Genealogy
《家谱》 · New Zealand & China
Official collaboration with the New Zealand Government
“A family is a civilisation at the smallest possible scale.”
The Collaboration
In 2009, in official collaboration with the New Zealand Government, Mu Yuming realised 《家谱》 — Genealogy — a project combining oral history, image installation, and cross-cultural research to examine the family as a subject across Eastern and Western contexts.
The collaboration with New Zealand followed a pattern established with the French Government's Himalaya collaboration (2004): official cultural partnership that placed Mu Yuming's practice within formal international exchange, while giving the work an institutional grounding and a cross-cultural scope that a purely independent project would not have had.
The Method
Genealogy worked through three interconnected forms: oral history, image installation, and cross-cultural research.
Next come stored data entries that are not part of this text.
Values estimated by a neural network for known or invented materials (not calculations).

amorphous 75.8MgO–24.2Sc2O3 (mol%); ML-HSE06 (remark: a learned potential made the glass); estimated Eg including tail states 4.72 eV
amorphous 56MgO–40.4SiO2–3.6La2O3 (mol%); ML-HSE06 (remark: a learned potential made the glass); estimated Eg including tail states 5.39 eV
a-Sb78Se22; ML-HSE06 (remark: a learned potential made the glass); estimated bandgap energy with band tails omitted 1.22 eV
amorphous Ga34Se49Te17; ML-HSE06 (remark: a learned potential made the glass); estimated bandgap energy with band tails omitted 2.02 eV
a-As32Si15Se53; ML-r2SCAN+D3 (remark: a learned potential made the glass); estimated bandgap energy with band tails omitted 1.90 eV
amorphous 80.2Ga2O3–19.8MgO (mol%); ML-HSE06 (remark: a learned potential made the glass); estimated Eg including tail states 4.10 eV
a-Ga25Ge28Se29Te18; ML-HSE06 (remark: a learned potential made the glass); estimated bandgap energy with band tails omitted 1.79 eV
amorphous Te78Y13Al9 oxide; ML-r2SCAN (remark: a learned potential made the glass); estimated Eg including tail states 2.52 eV
amorphous Si86Al9Ti5 oxide; ML-HSE06 (remark: a learned potential made the glass); estimated Eg including tail states 5.09 eV
a-Ga0.56Sc0.44O1.128N0.248; ML-HSE06 (remark: a learned potential made the glass); estimated Eg including tail states 3.77 eV
amorphous Si97Ti3 oxynitride with 26% N; ML-r2SCAN (remark: a learned potential made the glass); estimated Eg including tail states 2.50 eV
amorphous 33.6Al2O3–60.1SiO2–6.3Y2O3 (mol%); ML-r2SCAN (remark: a learned potential made the glass); estimated Eg including tail states 4.52 eV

| compound | theory | valence offset (film less substrate) [eV] |
|---|---|---|
| cubic potassium zinc fluoride (100) deposited on monoclinic tantalum pentoxide (100) | ML-r²SCAN+rVV10 with HSE06 band edges | -0.8 |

crystal & theory & remark & W$_{sep}$ [J m-2] \\
\hline
Rh(111) on top of rock salt-structured HfN(110) & ML-r²SCAN+rVV10 & this method failed a lab check & 4.5 \\
CuAu(101) on LiF(110) (rock salt structure) & ML-r²SCAN+rVV10 & this method failed a lab check & 0.5 \\
Ni(111) on top of ζ-Fe2N-structured Mo$_2$C(111) & ML-r²SCAN+rVV10 & this method failed a lab check & 3.8 \\
Bi(0001) on top of spinel-structured MgAl$_2$O$_4$(001) & ML-r²SCAN+rVV10 & this method failed a lab check & 0.3 \\
CuPd(110) on top of Co2Si-structured Ni$_2$Si(101) & ML-r²SCAN+rVV10 & this method failed a lab check & 3.7 \\
Pt(111) on top of ThH2-structured Pt$_2$Si(100) & ML-r²SCAN+rVV10 & this method failed a lab check & 3.6 \\
Rh(001) on top of Ta-terminated 211 MAX-structured Ta$_2$AlC(0001) & ML-r²SCAN+rVV10 & this method failed a lab check & 6.5 \\
Pd(111) on Ta-ended TaN(0001) (ε-TaN structure) & ML-r²SCAN+rVV10 & this method failed a lab check & 5.8 \\
Bi(0001) on top of SnO2-terminated cubic perovskite-structured BaSnO$_3$(001) & ML-r²SCAN+rVV10 & this method failed a lab check & 0.6 \\
Cu(111) on top of rock salt-structured KBr(110) & ML-r²SCAN+rVV10 & this method failed a lab check & 0.5 \\
Pd(001) on top of baryte-structured BaSO$_4$(001) & ML-r²SCAN+rVV10 & this method failed a lab check & 0.6 \\
Ta(110) on top of MnP-structured PtSi(011) & ML-r²SCAN+rVV10 & this method failed a lab check & 3.9 \\
Al(001) on HfC(110) (rock salt structure) & ML-r²SCAN+rVV10 & this method failed a lab check & 3.8 \\
Cu(001) on top of rock salt-structured NbC(001) & ML-r²SCAN+rVV10 & this method failed a lab check & 2.4 \\
W(110) on MoB2(01−12) (rhombohedral MoB2 structure) & ML-r²SCAN+rVV10 & this method failed a lab check & 4.6 \\
Pd(001) on top of B-terminated aluminium diboride-structured ZrB$_2$(0001) & ML-r²SCAN+rVV10 & this method failed a lab check & 4.9 \\
V(110) on Mg-ended MgB2(0001) (aluminium diboride structure) & ML-r²SCAN+rVV10 & this method failed a lab check & 3.3 \\
Ru(0001) on top of SiO$_2$(101) (α-cristobalite type) & ML-r²SCAN+rVV10 & this method failed a lab check & 0.4 \\
Rh(111) on top of Ti-terminated 211 MAX-structured Ti$_2$AlN(0001) & ML-r²SCAN+rVV10 & this method failed a lab check & 6.4 \\
Pt(001) on top of fluorite-structured CaF$_2$(111) & ML-r²SCAN+rVV10 & this method failed a lab check & 0.5 \\
Ni(001) on top of B-terminated aluminium diboride-structured TiB$_2$(0001) & ML-r²SCAN+rVV10 & this method failed a lab check & 5.5 \\
Au(001) on B-ended AlB2(0001) (aluminium diboride structure) & ML-r²SCAN+rVV10 & this method failed a lab check & 2.5 \\
Al$_3$Sc(111) on top of tugarinovite-structured WO$_2$(111) & ML-r²SCAN+rVV10 & this method failed a lab check & 1.9 \\
Al3Sc(111) on V2O5(001) (shcherbinaite structure) & ML-r²SCAN+rVV10 & this method failed a lab check & 2.6 \\
CuPd(110) on top of orthorhombic perovskite-structured NaTaO$_3$(010) & ML-r²SCAN+rVV10 & this method failed a lab check & 0.7 \\
TiN(001) on top of C49-structured HfSi$_2$(101) & ML-r²SCAN+rVV10 & this method failed a lab check & 1.6 \\
Ir(001) on top of anti-anatase-structured Mo$_2$N(101) & ML-r²SCAN+rVV10 & this method failed a lab check & 4.7 \\
Au(001) on top of Ti-terminated orthorhombic perovskite-structured CaTiO$_3$(010) & ML-r²SCAN+rVV10 & this method failed a lab check & 0.9 \\
Zn(0001) on top of fluorite-structured NiSi$_2$(110) & ML-r²SCAN+rVV10 & this method failed a lab check & 1.4 \\
CuZn(110) on IrSi(010) (MnP structure) & ML-r²SCAN+rVV10 & this method failed a lab check & 3.2 \\
Li(110) on top of molybdenum disilicide-structured MoSi$_2$(110) & ML-r²SCAN+rVV10 & this method failed a lab check & 2.1 \\
Pd(111) on top of anti-CdI2-structured Ta$_2$C(0001) & ML-r²SCAN+rVV10 & this method failed a lab check & 5.6 \\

Crystal, Space group, Theory, Electron effective mass m* [m_e]
triclinic C13H8Cl4Br2, P-1, ML-r²SCAN+rVV10, 4.3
Predictions of a model fitted to DFT for known or invented materials (not simulated directly).

With ML-r2SCAN meta-GGA, we obtain for ScNi4Sn (No. 216) (remark: without LO-TO splitting) a highest optical phonon frequency at Γ of 332 1/cm.
Calculations on CsRbPdF4 (No. 47) with ML-r2SCAN meta-GGA (remark: without LO-TO splitting) yield a highest optical phonon frequency at Γ of 542 1/cm.
With ML-r2SCAN meta-GGA, we obtain for BaSr5Nb2O8(AsO4)2 (P2) (remark: without LO-TO splitting) a highest optical phonon frequency at Γ of 899 1/cm.
With ML-r2SCAN meta-GGA, we obtain for KZnB3O6 (No. 2) (remark: without LO-TO splitting) a highest optical phonon frequency at Γ of 1514 1/cm.
Calculations on lithium aluminum telluride (LiAlTe2) (No. 112) with ML-r²SCAN+rVV10 (remark: without LO-TO splitting) yield a highest optical phonon frequency at Γ of 379 1/cm.
Calculations on MgBe3Sb16Te7Se21 (P4/nbm) with ML-r2SCAN meta-GGA (remark: without LO-TO splitting) yield a highest optical phonon frequency at Γ of 504 1/cm.
Calculations on RbBiS2 (R-3m) with ML-r²SCAN+rVV10 (remark: without LO-TO splitting) yield a highest optical phonon frequency at Γ of 247 1/cm.
Calculations on Sr5OS4 (No. 119) with ML-r2SCAN meta-GGA (remark: without LO-TO splitting) yield a highest optical phonon frequency at Γ of 334 1/cm.
With ML-r2SCAN meta-GGA, we obtain for Ta4VS8 (P21212) (remark: without LO-TO splitting) a highest optical phonon frequency at Γ of 421 1/cm.
With ML-r²SCAN+rVV10, we obtain for SrGa2Se2S2 (No. 2) (remark: without LO-TO splitting) a highest optical phonon frequency at Γ of 377 1/cm.
With ML-r2SCAN meta-GGA, we obtain for MnFe2Al5 (No. 123) (remark: without LO-TO splitting) a highest optical phonon frequency at Γ of 404 1/cm.
With ML-r2SCAN meta-GGA, we obtain for gadolinium oxyhydride (GdHO) (No. 129) (remark: without LO-TO splitting) a highest optical phonon frequency at Γ of 1098 1/cm.
With ML-r2SCAN meta-GGA, we obtain for BaAcAl3Te7 (No. 35) (remark: without LO-TO splitting) a highest optical phonon frequency at Γ of 358 1/cm.
Calculations on BiSnI5 (C2/m) with ML-r²SCAN+rVV10 (remark: without LO-TO splitting) yield a highest optical phonon frequency at Γ of 139 1/cm.
Calculations on Cd2AuAlS4 (No. 121) with ML-r2SCAN meta-GGA (remark: without LO-TO splitting) yield a highest optical phonon frequency at Γ of 423 1/cm.
With ML-r²SCAN+rVV10, we obtain for Eu4OI6 (P63mc) (remark: without LO-TO splitting) a highest optical phonon frequency at Γ of 317 1/cm.
Calculations on C10H6CaAs4O4 (I41/amd) with ML-r²SCAN+rVV10 (remark: without LO-TO splitting) yield a highest optical phonon frequency at Γ of 3279 1/cm.
Calculations on MgCd2As2 (No. 107) with ML-r²SCAN+rVV10 (remark: without LO-TO splitting) yield a highest optical phonon frequency at Γ of 261 1/cm.
With ML-r²SCAN+U, we obtain for Ag5Ca2F12 (No. 12) (remark: without LO-TO splitting) a highest optical phonon frequency at Γ of 461 1/cm.
With ML-r2SCAN meta-GGA, we obtain for Cs2Li2HfPo4 (Pca21) (remark: without LO-TO splitting) a highest optical phonon frequency at Γ of 328 1/cm.
Calculations on K2SrPaTe4 (P2/m) with ML-r²SCAN+rVV10 (remark: without LO-TO splitting) yield a highest optical phonon frequency at Γ of 159 1/cm.
With ML-r²SCAN+rVV10, we obtain for AgGe2SbSe6 (No. 15) (remark: without LO-TO splitting) a highest optical phonon frequency at Γ of 285 1/cm.
With ML-r2SCAN meta-GGA, we obtain for PdCrGeS4 (No. 74) (remark: without LO-TO splitting) a highest optical phonon frequency at Γ of 381 1/cm.
Calculations on SrGeV2O8 (No. 15) with ML-r2SCAN meta-GGA (remark: without LO-TO splitting) yield a highest optical phonon frequency at Γ of 985 1/cm.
ML-DFT-HSE06 predicts that K2Li2ZrSe4 (P63mc, #186) has a predicted band gap of 2.0 eV.
ML-DFT-HSE06 gives Ce3Ag3Sb4 (I-43d, #220) a predicted band gap of 0.9 eV.
ML-DFT-HSE06 gives Cs2LiPaO4 (P2/m, #10) a predicted band gap of 4.3 eV.
an ML model of an optimally tuned hybrid with spin-orbit coupling predicts that SrLa3MgAlO8 (Amm2, #38) has a predicted band gap of 4.9 eV.
ML-DFT-HSE06 predicts that TlUBr6 (Cc, #9) has a predicted band gap of 2.7 eV.
ML-DFT-HSE06 predicts that BiZn2O2(PO4) (P2/c, #13) has a predicted band gap of 4.7 eV.
ML-DFT-HSE06 predicts that Zr19C18O (R-3, #148) has a predicted band gap of 0.0 eV.
ML-DFT-HSE06 predicts that RbAgSiF6 (P312) has a predicted band gap of 5.4 eV.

Oral history: the collection of spoken testimony from families in both New Zealand and China — their stories of origin, lineage, belonging, and transmission. Oral history captures what official records do not: the emotional content of memory, the things passed down as story rather than document, the silences and selective emphases through which families construct their own accounts of themselves.
Image installation: the transformation of this collected material — photograph, object, text, recording — into spatial form. The installation did not illustrate the oral histories; it created conditions for encounter between the viewer and the material.
Cross-cultural research: the active comparison of how family — blood, inheritance, belonging, obligation — is understood and lived in two very different cultural contexts.
Blood and Belonging
At its core, Genealogy was about a single question: how do blood, identity, and belonging cross national and cultural borders?
For Mu Yuming — a Naxi man from a Lijiang family with a documented lineage connecting him to the Mu Royal Family of Lijiang, who had educated himself in Europe, who lived between multiple cultures — this question was personal. He was not investigating a theme from a distance. He was investigating something that he himself embodied: the experience of carrying a genealogy in one world while living in another.